Unfortunately, there is more than one rock in Oregon:
Recently Bob Packwood again slithered out from under one, to be warmly welcomed by a gathering of the Republicans of the Oregon Coast, a group more committed to a forgive and forget policy than recognition of sexual harassment.
While not currently running for office, Packwood let it be known that this reprieve was not engraved in stone, and received a standing ovation after a speech that featured excerpts from his diaries which apparently do include a few items other than the sordid details of his real or fantasized sexual encounters.
His Republican admirers passed out old Packwood campaign buttons, one assumes under the delusion that they might be recycled for some sane cause.
It may be difficult to believe that Bawdy Bob would give up a lucrative lobbying job for the low-paying uncertainties of political life, but never underestimate the lure of power to someone who figured it gave him the right to exercise it over any woman who came within groping distance, and who operated under the illusion that his high school exercises in seduction were worthy of recording for posterity.
It is even more difficult to believe that if old Bob makes good on his threat to return to Oregon and eventually decides to run for anything more high-profile than sewer inspection, voters in any significant numbers would rush to the polls to give him another shot at embarrassing an entire state.
But should he try, his former constituents have reserved a nice heavy rock for this example of an unfortunately preserved dinosaur.

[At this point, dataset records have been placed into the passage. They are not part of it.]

| crystal | symmetry | case | method | remark | surface formation energy [J/m^2] | experiment |
|---|---|---|---|---|---|---|
| IrCo₂ | C2/c | (001) slab, 10.4 Å film | DFT-PBEsol | doubtful: it includes the strain energy of another functional's geometry | 2.59 | - |
| AgCuAl3 | P3m1 | (11-20) surface, 8.4 Å film | MACE-MPA-0 (machine-learned potential) | - | 0.82 | - |
| GaAlN₂ | R3m | (112̄0) slab, 9.5 Å film | rSCAN | doubtful: it includes the strain energy of another functional's geometry | 2.22 | - |
| SiC | P3m1 | (112̄0) slab, 4.6 Å film | DFT-PBEsol | - | 2.66 | SiC (phase not stated): mean surface energy 2.8 J/m² (ceramic) |
| GeSc₂SeTe₃ | Imm2 | (100) slab, 14.3 Å film | PW91 | doubtful: it includes the strain energy of another functional's geometry | 0.18 | - |
| WMo₃ | C2/m | (100) slab, 4.4 Å film | MACE-MPA-0 (machine-learned potential) | - | 2.68 | - |
| CdZn₂SSe₂ | P3m1 | (112̄0) slab, 8.1 Å film | SevenNet-l3i5 (machine-learned potential) | - | 0.34 | - |
| MgCdSe₂ | P3m1 | (112̄0) slab, 6.5 Å film | AM05 | doubtful: it includes the strain energy of another functional's geometry | 0.38 | - |
| Ti2VN3 | I4/mmm | (001) surface, 6.3 Å film | DFT-PBEsol | - | 1.22 | - |
| scheelite SrWO₄ | - | (001) slab, 8.9 Å film | WC | doubtful: it includes the strain energy of another functional's geometry | 0.54 | - |
| TaTi | Pm3̄m | (110) slab, 4.6 Å film | EAM (force field) | - | 1.60 | - |
| In2Ga2AlAs5 | Imm2 | (100) surface, 4.1 Å film | DFT-PBEsol | - | 0.53 | - |
| HfZr₂CN₂ | Imm2 | (010) slab, 6.9 Å film | DFT-PBEsol | - | 1.70 | - |
| AgCuI₂ | P3m1 | (112̄0) slab, 4.3 Å film | DFT-PBE | doubtful: it includes the strain energy of another functional's geometry | 0.08 | - |
| hexagonal Li₃P | - | (112̄0) slab, 8.5 Å film | PBE+D3 | doubtful: it includes the strain energy of another functional's geometry | 0.98 | - |
| α-PbO2-type SnO₂ | - | (100) slab, 9.6 Å film | rigid-ion Morse (force field) | - | 2.64 | - |
| TiSnO₄ | Cmmm | (100) slab, 10.0 Å film | SCAN | doubtful: it includes the strain energy of another functional's geometry | 1.37 | - |
| CdPbSSe | R3m | (112̄0) slab, 4.1 Å film | PET-OMAD-S (machine-learned potential) | - | 0.23 | - |
| Fe₃CoB₂ | Fmm2 | (110) slab, 7.2 Å film | DFT-r2SCAN | doubtful: it includes the strain energy of another functional's geometry | 2.63 | - |
| SnGe₄Se₂Te₃ | Cm | (010) slab, 8.2 Å film | DFT-PBE | doubtful: it includes the strain energy of another functional's geometry | 0.16 | - |
| LiIn | Pm-3m | (110) surface, 14.2 Å film | DFT (LDA) | doubtful: it includes the strain energy of another functional's geometry | 0.62 | - |
| Cu | Fm3̄m | (111) slab, 12.6 Å film | DFT-PBE | - | 1.30 | Cu (Fm-3m): mean surface energy 1.67 J/m² (near melting point) |
| AgPdMn₂As₂ | P4̄m2 | (001) slab, 19.5 Å film | PET-OMat-S (machine-learned potential) | not the ground state | 0.54 | - |
| Na₃BiO₄ | I4̄2m | (100) slab, 5.2 Å film | MACE-MPA-0 (machine-learned potential) | - | 0.64 | - |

DFT results

- C26H28CdN4O8 in #2: r2SCAN+rVV10 shifted to the HSE06 gap refractive index at long wavelengths 1.75, electronic permittivity 3.05, refractive index at 589 nm 1.79, birefringence at long wavelengths 0.285, birefringence at 589 nm 0.326, Abbe number 22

First-principles data

Within LAK on r²SCAN geometries, Ge (Fd-3m) doped with 0.781 at.% substitutional Si (3.4×10²⁰ cm⁻³) (periodic array of neutral dopants, at the undoped r2SCAN lattice, no spin-orbit coupling, conduction band edge taken at L) (remark: not checked against measurements) is found to have a calculated band gap of the undoped host of 0.754 eV and a calculated gap between the doped cell's filled and empty bands (at the sampled k-points) of 0.755 eV.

But before Oregon runs out of rocks:
The Oregon Citizen's Alliance deserves an extremely large pile of them ... preferably located on some offshore island in the Persian Gulf.

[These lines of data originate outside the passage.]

Calculated properties

Formula, Symmetry, System, Theory, Remark, Result, lab value
RbKLiP, P21/m, -, HSE06, -, mean atomic volume 30.1 Å^3/atom, -
Cs₂AgBiCl₆ double perovskite, -, -, PBEsol, -, orientationally averaged effective hole mass (harmonic average) 0.393 mₑ, -
Cu₄Al, "I4/m, #87", -, r2SCAN, -, E_f -0.16 eV atom⁻¹, -
BaCaZnS3, Cmcm, -, r2SCAN, -, E_f -1.94 eV atom⁻¹, -
HfV₃O₆, "R3̄, #148", -0.8% (0001) biaxial strain, HSE06, -, strain perpendicular to the (0001) plane 0.599 %, -
La₅ScSb₆, "C2/m, #12", -, PBEsol, -, E_f -1.17 eV atom⁻¹, -
Mg2Pb2SnSe5, I4/mmm, -, r2SCAN, -, theoretical E_g 0.44 eV, -
Mo₃Cr₂, "P4/mmm, #123", -, r2SCAN, -, density of states within about 0.2 eV of the Fermi energy 0.560 states/eV per atom, -
Zr₃GeP, "P1, #1", ordered Cm structure with 38% unlike-atom pairs, PET-OMAD-S (machine-learned potential), -, mean atomic volume 19.7 Å^3/atom, -
Hf3In5, Pmmm, -, PBEsol, -, density of states within about 0.2 eV of the Fermi energy 0.486 states/eV per atom, -
Hf₃CN₂, "C2/m, #12", -, PET-OMat-S (machine-learned potential), -, relative energy vs. the C2/m ordering with 50% heteroatomic pairs 3.665 meV atom⁻¹, -
SnPTe3, P-1, -, PET-OMAD-S (machine-learned potential), -, E_f -0.01 eV atom⁻¹, -
ScZr₈, "P6/mmm, #191", -, r2SCAN, -, E_f -0.04 eV atom⁻¹, -
orpiment (As₂S₃), "P2₁/c, #14", +2% (010) biaxial strain, r2SCAN+D3(BJ), -, theoretical E_g 2.18 eV, "unstrained As2S3 (orpiment, P21/c): band gap 2.6 eV (approximate)"
LiSbF₆, "Fm3̄m, #225", -, SevenNet-l3i5 (machine-learned potential), -, bulk modulus B 30 GPa, -
Pd₂Au₂Sn, "P3m1, #156", -, MACE-MPA-0 (machine-learned potential), without LO-TO splitting, maximum zone-center phonon frequency (no LO-TO splitting) 169 1/cm, -
TlGaF₆, "R3̄, #148", -, SevenNet-l3i5 (machine-learned potential), -, mean atomic volume 14.8 Å^3/atom, -
LaAuO₃, "Ama2, #40", -, HSE06+BSE, doubtful, lowest direct exciton binding energy 1.205 eV; first bright exciton energy E_X 2.992 eV, -
In₃AlSb₄, "P4/mmm, #123", -, MS-B86bl, doubtful, density of states within about 0.2 eV of the Fermi energy 0.520 states/eV per atom, -
VPd₂, "Immm, #71", -1% (010) biaxial strain, MEAM (force field), -, mean atomic volume 14.4 Å^3/atom, unstrained VPd2 (Immm): volume 14.18 Å³/atom (diffraction)
beta-InSe, P63/mmc, -2% uniaxial strain along [0001], PET-MAD-S 1.6+D3(BJ) (machine-learned potential), without LO-TO splitting, maximum zone-center phonon frequency (no LO-TO splitting) 233 1/cm, "unstrained InSe (P63/mmc): highest zone-centre phonon 226.7 cm⁻¹ (single crystal, Raman)"
TaMo₃Se₆Te₂, "Cm, #8", -, HSE06+D3(BJ), -, theoretical E_g 0.00 eV, -
P₂S₃, "Pnma, #62", -, r2SCAN+D3(BJ), -, orientationally averaged effective hole mass (harmonic average) 0.653 mₑ; median of the optical transition energies 3.601 eV, -
C3H6N10O3, P1, at 6 GPa, HSE06+D3(BJ), -, mean atomic volume 7.8 Å^3/atom, "C3H6N10O3 (P1) at ambient pressure: volume 9.53 Å³/atom (296 K, diffraction)"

Calculated properties

Compound & Space group & System & Theory & Remark & Result \\
\hline
Mg3CdZn2O6 & Cm & -2% biaxial strain in the (001) plane & DFT-PBEsol & doubtful & reciprocal of the direction-averaged inverse hole effective mass 0.977 m_0 \\
Pb2SnTiO6 & Fm-3m, no. 225 & - & DFT-PBE & doubtful & reciprocal of the direction-averaged inverse hole effective mass 1.530 m_0 \\
Ge2SeTe & Cm, no. 8 & +1.5% [010] uniaxial strain, lateral dimensions fixed & DFT-PBEsol & doubtful: the gap is so narrow that the bands may be inverted & reciprocal of the direction-averaged inverse hole effective mass 0.187 m_0 \\
MgHgZn2Te4 & P-4m2 & -2.25% uniaxial strain along [100], other dimensions held & DFT-PBE & - & reciprocal of the direction-averaged inverse hole effective mass 0.175 m_0; ΔE vs. the undeformed cell 3.426 meV atom⁻¹; σ (uniaxial, tension positive) -1.528 GPa \\
Sb2SSeI2 & Pmn21 & +2.4% uniaxial strain along [010], other dimensions held & PBE+D4 & doubtful & reciprocal of the direction-averaged inverse hole effective mass 1.879 m_0 \\
Al4P3As & Amm2, no. 38 & - & DFT-PBEsol & - & reciprocal of the direction-averaged inverse hole effective mass 0.298 m_0 \\
Pb4Zr2Sb2O13 & Imm2, no. 44 & -1.2% axial strain in the [100] direction & DFT-PBEsol & doubtful & reciprocal of the direction-averaged inverse hole effective mass 0.890 m_0 \\
GaPSe4 & I-4, no. 82 & -3.6% biaxial strain parallel to (001) & RPBE & - & reciprocal of the direction-averaged inverse hole effective mass 0.836 m_0; ΔE vs. the undeformed cell 4.429 meV atom⁻¹; direction-averaged in-plane stress σip (positive for tension) -0.603 GPa \\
First-principles data

We ran r2SCAN+rVV10 on Ta_2 on clean α-Al2O3(0001) (energetically best arrangement flat on the substrate) and found that its shortest Ta-Ta distance within the cluster is 2.43 Å, its shortest distance to a surface O atom is 2.09 Å, its net Bader charge on the cluster is 0.93 e, its net Hirshfeld spin moment on the cluster is 1.1 μB and its adhesion energy against the free cluster frozen in this shape (positive if bound) is 5.75 eV.

We ran r2SCAN+rVV10 on Ta ad-cluster of 6 atoms on Mo(110) (energetically preferred 3D or upright adsorption geometry) and found that its shortest Ta-Ta distance within the cluster is 2.65 Å, its shortest distance to a surface Mo atom is 2.58 Å, its net Bader charge on the cluster is 0.97 e, its net Hirshfeld spin moment on the cluster is 0.0 μB and its adhesion energy against the free cluster frozen in this shape (positive if bound) is 23.25 eV.

When a 6-atom Ta cluster on bare tetragonal W2N(001), of the β-Mo2N type (lowest heaped or upright form) is calculated with DFT (PBEsol) (remark: the surface is metastable, as it has a lower form), the shortest Ta-Ta distance within the cluster is 2.52 Å, the shortest distance to a surface N atom is 2.03 Å, the net Bader charge on the cluster is 1.91 e, the net Hirshfeld spin moment on the cluster is 0.0 μB and the adhesion energy against the free cluster frozen in this shape (positive if bound) is 25.02 eV.

We ran r2SCAN+rVV10 on a 5-atom tantalum nucleus on the surface of monolayer WS2 (energetically preferred 3D or upright adsorption geometry) and found that its shortest Ta-Ta distance within the cluster is 2.50 Å, its shortest distance to a surface S atom is 2.31 Å, its net Bader charge on the cluster is 2.38 e, its net Hirshfeld spin moment on the cluster is 0.6 μB and its adhesion energy against the free cluster frozen in this shape (positive if bound) is 5.22 eV.

We ran r2SCAN+rVV10 on a 3-atom Ta cluster on bare Si(100), with buckled dimers (p(2×2)) (lowest flat-lying form) (remark: an atom lies within the surface; the flat form isn't level) and found that its shortest Ta-Ta distance within the cluster is 2.62 Å, its shortest distance to a surface Si atom is 2.53 Å, its net Bader charge on the cluster is 1.96 e, its net Hirshfeld spin moment on the cluster is 0.8 μB and its adhesion energy against the free cluster frozen in this shape (positive if bound) is 12.26 eV.

We ran DFT (PBEsol) on Ta ad-cluster of 5 atoms on Ti(0001) (energetically preferred 3D or upright adsorption geometry) (remark: the program warned about an electronic state; the slab's magnetism may be an artefact) and found that its shortest Ta-Ta distance within the cluster is 2.48 Å, its shortest distance to a surface Ti atom is 2.44 Å, its net Hirshfeld spin moment on the cluster is 0.0 μB and its adhesion energy against the free cluster frozen in this shape (positive if bound) is 17.50 eV.

When Ta_6 on α-cristobalite SiO2(101) with 4.9 F/nm² (energetically preferred 3D or upright adsorption geometry) is calculated with r2SCAN+rVV10, the shortest Ta-Ta distance within the cluster is 2.44 Å, the shortest distance to a surface F atom is 2.19 Å, the net Bader charge on the cluster is 1.24 e, the net Hirshfeld spin moment on the cluster is 1.9 μB and the adhesion energy against the free cluster frozen in this shape (positive if bound) is 2.69 eV.

When Ta ad-cluster of 6 atoms on Ir(111) (energetically preferred 3D or upright adsorption geometry) is calculated with r2SCAN+rVV10, the shortest Ta-Ta distance within the cluster is 2.59 Å, the shortest distance to a surface Ir atom is 2.46 Å, the net Bader charge on the cluster is 4.12 e, the net Hirshfeld spin moment on the cluster is 0.0 μB and the adhesion energy against the free cluster frozen in this shape (positive if bound) is 26.28 eV.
Computed values

| Compound | Symmetry | Functional | Mean electron mass [m_e] |
|---|---|---|---|
| Cd3Zn3S4Te2 | P3m1, trigonal | r2SCAN | 0.15 |
| NaLi2P | R3m | PBEsol | 0.17 |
| compound | space group | method | density of states at the Fermi level [per eV per atom] |
|---|---|---|---|
| tetragonal SrNi2GeP | #107 | r²SCAN | 0.58 |
| orthorhombic La6YMg2 | #69 | r²SCAN | 1.26 |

C49 HfGe2, -1.5% biaxial strain in the (010) plane by PBEsol → average DOS within approximately ±0.2 eV of the Fermi level 0.273 states/eV per atom, E_strain 5.875 meV per atom, average of the two in-plane principal stresses (tension taken as positive) -3.812 GPa
K-Ca-Bi compound KCaBi (space group P4/nmm, tetragonal) by r2SCAN → static dielectric constant κ 12.6
Sn2SSe2Te (space group P3m1, trigonal) by rVV10 → average volume per atom 27.6 Å^3/atom
strontium osmium oxide SrOs2O6 (space group P-31m, trigonal), +1.5% biaxial strain in the (0001) plane by SevenNet-l3i5 (machine-learned potential) → E_strain 4.974 meV per atom, average of the two in-plane principal stresses (tension taken as positive) 3.800 GPa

First-principles data

Within r2SCAN+rVV10, triclinic Al₅GaAg₁₀F₂₈ in P1̄ is found to have a volume per atom of 12.3 Å3/atom.
Within r²SCAN, CsCl-type AgY is found to have a formation energy from the elements of -0.32 eV per atom. In the lab, AgY (Pm-3m) shows a formation enthalpy of -0.278 eV/atom.
Within r2SCAN+rVV10, the (123) surface plane of orthorhombic Mg₇Ba₆F₂₆ in Immm is found to have an ionization potential (IP) of 8.20 eV.
tetragonal CdSiSb₂ in I4̄2d was studied in DD-RSH-CAM with spin-orbit coupling, where its calculated DD-RSH-CAM direct–fundamental gap difference E_g,dir − E_g equals 0.00 eV.
Within r²SCAN, Na3Li3BeS4 in P63mc is found to have a ρ_calc of 1.99 g/cm^3, an energy above the convex hull of competing phases of 34 meV per atom and an E_coh of 3.49 eV per atom.
Within GGA-PBEsol, tetragonal Zr₃₂BC₂₄N₇ in P4/mmm is found to have a bulk modulus B of 242 GPa.
Within r2SCAN+D4, Ti15S28 in P312 is found to have a net magnetic moment μ of 0.00 μB/atom.
Within r²SCAN, BaHSi2B2O8F in Cm is found to have a net magnetic moment μ of 0.00 μB/atom.
monoclinic TiScN in C2/m was studied in r²SCAN, where its ρ_calc equals 4.21 g/cm^3, its E_coh equals 5.90 eV per atom and its electronic density of states at the Fermi level N(E_F) equals 0.366 per eV per atom.
orthorhombic Pd₅LaRbCsAs₂ in Cmcm was studied in r²SCAN, where its bulk modulus B equals 36 GPa.
Within r2SCAN+rVV10, the (211) surface plane of tetragonal ZnTl₃Cl₅ in I4/mcm is found to have a surface energy γ of 0.29 J/m2.
rhombohedral V₆Nb₂Al₆NiMgO₃₂ in R3 was studied in r2SCAN+rVV10, where its bulk modulus B equals 63 GPa.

Lon Mabon, this group's founder and self-appointed authority on the moral values of Oregon society, recently held forth on a local talk show to explain the latest OCA campaign to get two of its grievances of choice on our ballots.
After the failure of their 1996 attempt to ban abortions after the 12th week, this time out the OCA has constructed a compromise measure that would ban 2nd and 3rd trimester abortions, adding the reluctant qualification "except to save the life of the mother". The theory behind this ploy is, Lon admits, that trying to ban all abortions is not currently 'politically possible' in Oregon, although that is his ultimate goal.

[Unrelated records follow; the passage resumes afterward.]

Calculated properties

manganese aluminum silicide (Mn4Al3Si) [P4/mmm] by GGA-PBEsol (remark: without LO-TO splitting) => highest optical phonon frequency at Γ 361 cm^-1
barium gold silver arsenide (Ba2AuAgAs2) [Amm2] by r²SCAN => DOS within ~0.4 eV of EF 0.053 states/eV per atom, Γ-point frequency of the computational cell's topmost phonon branch 178.2 cm^-1
chalcopyrite As2SnZn [I-42d], -1.6% [001] uniaxial strain by r²SCAN => average volume per atom 25.2 Å^3/atom [experiment: unstrained As2SnZn (I-42d): volume 25.04 Å³/atom (diffraction)]
YMgAl4 [F-43m] by MACE-MPA-0 (machine-learned potential) => longitudinal wave speed cL in a polycrystal 6.040 km s⁻¹, speed of sound (shear waves, polycrystal) 3.184 km s⁻¹, Debye characteristic temperature from elastic data 393.4 K
LaLuO3 [P3m1] by GGA-PBEsol => unit-cell parameter a 3.748 Å, c lattice constant 5.873 Å, crystal density 8.412 g/cm³, average distance from each atom to its closest neighbor 2.270 Å, shortest bond length from La to its first coordination sphere 2.324 Å, maximum distance from La to its first-shell neighbors 2.619 Å
ordered Rb0.5Li0.5AgTe [P-3m1] by optB88-vdW => average volume per atom 28.2 Å^3/atom
As2F2O6Se [P-3] by rVV10 => average volume per atom 14.5 Å^3/atom
AsGa6P2Sb3 [P3m1] by HSE (remark: doubtful: it includes the strain energy of another functional's geometry) => formation energy from the elements -0.30 eV atom⁻¹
DFT results

Compound & Symmetry & Case & Theory & Remark & Result & experiment \\
\hline
wolframite NiWO₄ & - & - & r2SCAN+U & - & largest atomic moment 1.70 μB; magnetisation 0.00 T; lead of parallel spins over the best other order -8 meV per magnetic atom & ordered moment 2.25 μB (single crystal, for Ni, single-crystal neutron diffraction) \\
sodium titanium oxide (Na₄Ti₃O₈) & F222, no. 22 & - & DFT-r2SCAN & - & density 3.66 g/cm³; energy above competing phases 92 meV/atom; cohesive energy 5.47 eV/atom & - \\
KBaNb2O6 & P4/mmm & - & DFT-r2SCAN & - & density 5.73 g/cm³; energy above competing phases -3 meV/atom; cohesive energy 6.26 eV/atom; states at Fermi level 0.19 per eV per atom & - \\
V₇B₆S₆ & P-31m, no. 162 & - & DFT-PBE & - & volume 12 Å³ per atom & - \\
chromium vanadium oxide (Cr₃V₂O₁₀) & P4₂/mnm, no. 136 & - & r2SCAN+U & - & density 4.77 g/cm³; states at Fermi level 0.038 per eV per atom & - \\
manganese molybdenum chloride (MnMoCl₆) & C2, no. 5 & - & DFT-r2SCAN & the magnetic order is undecided & net magnetic moment 0.9 μB per atom & - \\
lanthanum hafnium nitride (La₂Hf₂N₇) & C2/m, no. 12 & - & DFT-r2SCAN & - & formation energy -1.1 eV per atom & - \\
Cs2ZnSn & Cmcm & - & DFT-HSE06 & - & calculated band gap 1.1 eV & - \\
silver zirconium oxide (Ag₄Zr₃O₈) & R-3m, no. 166 & - & DFT-PBE & - & density 5.86 g/cm³; energy above competing phases 117 meV/atom; cohesive energy 5.55 eV/atom & - \\
manganese cobalt phosphide (MnCoP) & Pnma, no. 62 & - & PBE with spin-orbit coupling in second variation & - & anisotropy constant K in PBE 0.25 MJ/m³; anisotropy energy per magnetic atom in PBE 0.053 meV; orbital moment of the most magnetic atom in PBE 0.016 μB & - \\
Nb2Co3Ga2 & R3m & - & DFT-r2SCAN & - & volume 14 Å³ per atom & - \\
beta-Ga₂Se₃ & - & - & r2SCAN+rVV10 & - & bulk modulus 38 GPa & bulk modulus 51 GPa (powder, high-pressure X-ray diffraction) \\
potassium manganese chloride (K₃Mn₂Cl₇) & I4/mmm, no. 139 & - & r2SCAN+U+rVV10 & - & formation energy -2.0 eV per atom & - \\
potassium copper hafnium selenide (KCuHfSe₃) & Cmcm, no. 63 & - & r2SCAN+rVV10 & - & energy to give off solid Se 1.40 eV per Se atom; mass that the first step gives off as Se 5.1 % & - \\
Mn-Rh-Cu compound Mn₂RhCu & I4/mmm, no. 139 & - & DFT-r2SCAN & - & density 8.61 g/cm³; cohesive energy 4.28 eV/atom; states at Fermi level 0.12 per eV per atom & - \\
Mg₂PI & R-3m, no. 166 & - & a fit to the RPA's screening (on r2SCAN's bands) & - & inverse range of the screening 1.19 Å⁻¹ & - \\
tetragonal Mn2Sb & P4/nmm & - & DFT-r2SCAN & - & volume 19 Å³ per atom & volume 18.17 Å³/atom (diffraction) \\
copper manganese titanium oxide (CuMn₂TiO₆) & P-1, no. 2 & - & DFT-r2SCAN & the magnetic order is undecided & net magnetic moment 0.0 μB per atom & - \\
TlCoCl3 & Pnma & transition: Néel & r2SCAN+U+rVV10 fit to orders, mean field & - & mean-field Néel temperature by the fit to orders 300 K & - \\
lithium manganese rhodium oxide (LiMnRhO₄) & Imma, no. 74 & - & DFT-r2SCAN & - & formation energy -1.8 eV per atom & - \\
Cs₃NiO₂(O₂) & P-1, no. 2 & - & r2SCAN+U & - & volume 23 Å³ per atom & - \\
Bi₂TeSe₂ & R3m, no. 160 & - & r2SCAN+rVV10 & - & density 7.55 g/cm³; energy above competing phases 1 meV/atom; cohesive energy 2.99 eV/atom & Bi2TeSe2 (skippenite, R-3m): density 7.94 g/cm³ (calculated from X-ray cell) \\
CsHgSbSe₃ & P2₁/c, no. 14 & - & r2SCAN+rVV10 & - & density 5.87 g/cm³; energy above competing phases -9 meV/atom; cohesive energy 2.73 eV/atom & - \\
potassium indium chromium chloride (K₂InCrCl₆) & R-3m, no. 166 & - & r2SCAN+U & - & density 2.53 g/cm³; energy above competing phases 70 meV/atom & - \\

Another OCA goal is redefinition of language. This measure specifies that "the more traditional and respectful term, mother, is to be used over the more sterile and disrespectful term, 'pregnant woman' when referencing a woman who is with child."
This clever twist of semantics is no doubt meant to invest motherhood [and pre-natal guilt] on a woman at the moment of conception, although Webster defines a 'mother' as 'a woman who has borne a child'.
That deviousness aside, passage of this legislation would arbitrarily make the term 'pregnant woman' disrespectful, thereby deleting accurate description from our vocabularies. As far as the term being 'sterile', however, one can only marvel at how mixed a metaphor can get.
Continuing in semantic attack mode, the other piece of loony OCA legislature requires a constitutional amendment to define the word 'family', limiting it to a male, a female and their progeny. In the gospel according to Lon, legal sanction of the male/female relationship is not required for 'family' qualification, as long as they have a child.
Persons of the same gender, thereby unable to procreate ... the only basis of 'responsible' social behavior ... have no right to 'family' status and are simply persons of 'lower nature' who have 'chosen to give in to 'wrong impulses'.
Scientists might want to investigate this resurgence of OCA determination to redefine everything in their own image. Somewhere in their arrogance, there is a remarkable resemblance to tree stumps ... dead, useless, and completely inexplicable.